Fully explain your ideas

To get an excellent score in the IELTS Task 2 writing section, one of the easiest and most effective tips is structuring your writing in the most solid format. A great argument essay structure may be divided to four paragraphs, in which comprises of four sentences (excluding the conclusion paragraph, which comprises of three sentences).
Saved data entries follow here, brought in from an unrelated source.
Values estimated by a neural network for materials that may not exist (not calculations):

- Sc16Al7Re2Ni7 (space group Imm2): ML-r2SCAN meta-GGA energy of formation -0.5 eV/atom
- RuMo3Zr3Hf3 (space group Pmmn, No. 59): ML-r2SCAN meta-GGA energy of formation -0.2 eV/atom
- CuIrSi (space group P4/nmm, No. 129): ML-r2SCAN meta-GGA energy of formation -0.5 eV/atom
- Ti2AuTe4 (space group Fd-3m, No. 227): ML-r2SCAN meta-GGA energy of formation -0.6 eV/atom
- Er3CSe2 (space group P-3m1, No. 164): ML-r2SCAN meta-GGA energy of formation -1.6 eV/atom
- FrSiF5 (space group Imm2, No. 44): ML-r2SCAN meta-GGA energy of formation -3.4 eV/atom
- AgCo3Ga5Zn3Ba2 (space group I4/mmm, No. 139): ML-r2SCAN meta-GGA energy of formation -0.2 eV/atom
- IrLa3C4 (space group C2/m, No. 12): ML-r2SCAN meta-GGA energy of formation -0.4 eV/atom
- BaAlGeO4F (space group P21/c): ML-r2SCAN meta-GGA energy of formation -3.0 eV/atom
- RbFeI3 (space group P1): ML-HSE06 hybrid DFT energy of formation -1.0 eV/atom
- Ga2SnMg4 (space group R-3m, No. 166): ML-r2SCAN meta-GGA energy of formation -0.1 eV/atom
- Cu2Np3N (space group P4132, No. 213): ML-r2SCAN meta-GGA energy of formation -0.4 eV/atom
- Sc3ZnGe5 (space group P-62m): ML-r2SCAN meta-GGA energy of formation -0.5 eV/atom
- RhAl3 (space group Cmcm): ML-r2SCAN meta-GGA energy of formation -0.6 eV/atom
- C4H14Cl2N2OV (space group C2/c, No. 15): ML-r²SCAN+rVV10 energy of formation -0.5 eV/atom
- Pd3Cu9Ga14Y6Sr14 (space group P1, No. 1): ML-r2SCAN meta-GGA energy of formation -0.4 eV/atom
- PdMgSe2 (space group R-3m, No. 166): ML-r2SCAN meta-GGA energy of formation -0.8 eV/atom
- RuCo5 (space group Cmmm, No. 65): ML-r2SCAN meta-GGA energy of formation 0.1 eV/atom
- Cs2Pu3FeNi2Te2O20 (space group P-1): ML-r²SCAN+U energy of formation -2.0 eV/atom
- In7Nb6 (space group P4/m, No. 83): ML-r2SCAN meta-GGA energy of formation -0.1 eV/atom
- Pb3Co3Ti3O10 (space group I-4m2, No. 119): ML-r2SCAN meta-GGA energy of formation -2.0 eV/atom
- BaSc2Sb2 (space group P-6m2): ML-r²SCAN+rVV10 energy of formation -1.0 eV/atom
- GaAgBa2S4 (space group P21/c, No. 14): ML-r²SCAN+rVV10 energy of formation -1.6 eV/atom
- HfCoGa2 (space group I4mm): ML-r2SCAN meta-GGA energy of formation -0.4 eV/atom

For we to consider an essay structure a great one, it should be looking like this:

  • Paragraph 1 - Introduction
    • Sentence 1 - Background statement
    • Sentence 2 - Detailed background statement
    • Sentence 3 - Thesis
    • Sentence 4 - Outline sentence
  • Paragraph 2 - First supporting paragraph
    • Sentence 1 - Topic sentence
    • Sentence 2 - Example
    • Sentence 3 - Discussion
    • Sentence 4 - Conclusion
  • Paragraph 3 - Second supporting paragraph
    • Sentence 1 - Topic sentence
    • Sentence 2 - Example
    • Sentence 3 - Discussion
    • Sentence 4 - Conclusion
  • Paragraph 4 - Conclusion
    • Sentence 1 - Summary
    • Sentence 2 - Restatement of thesis
    • Sentence 3 - Prediction or recommendation

Our recommended essay structure above comprises of fifteen (15) sentences, which will make your essay approximately 250 to 275 words.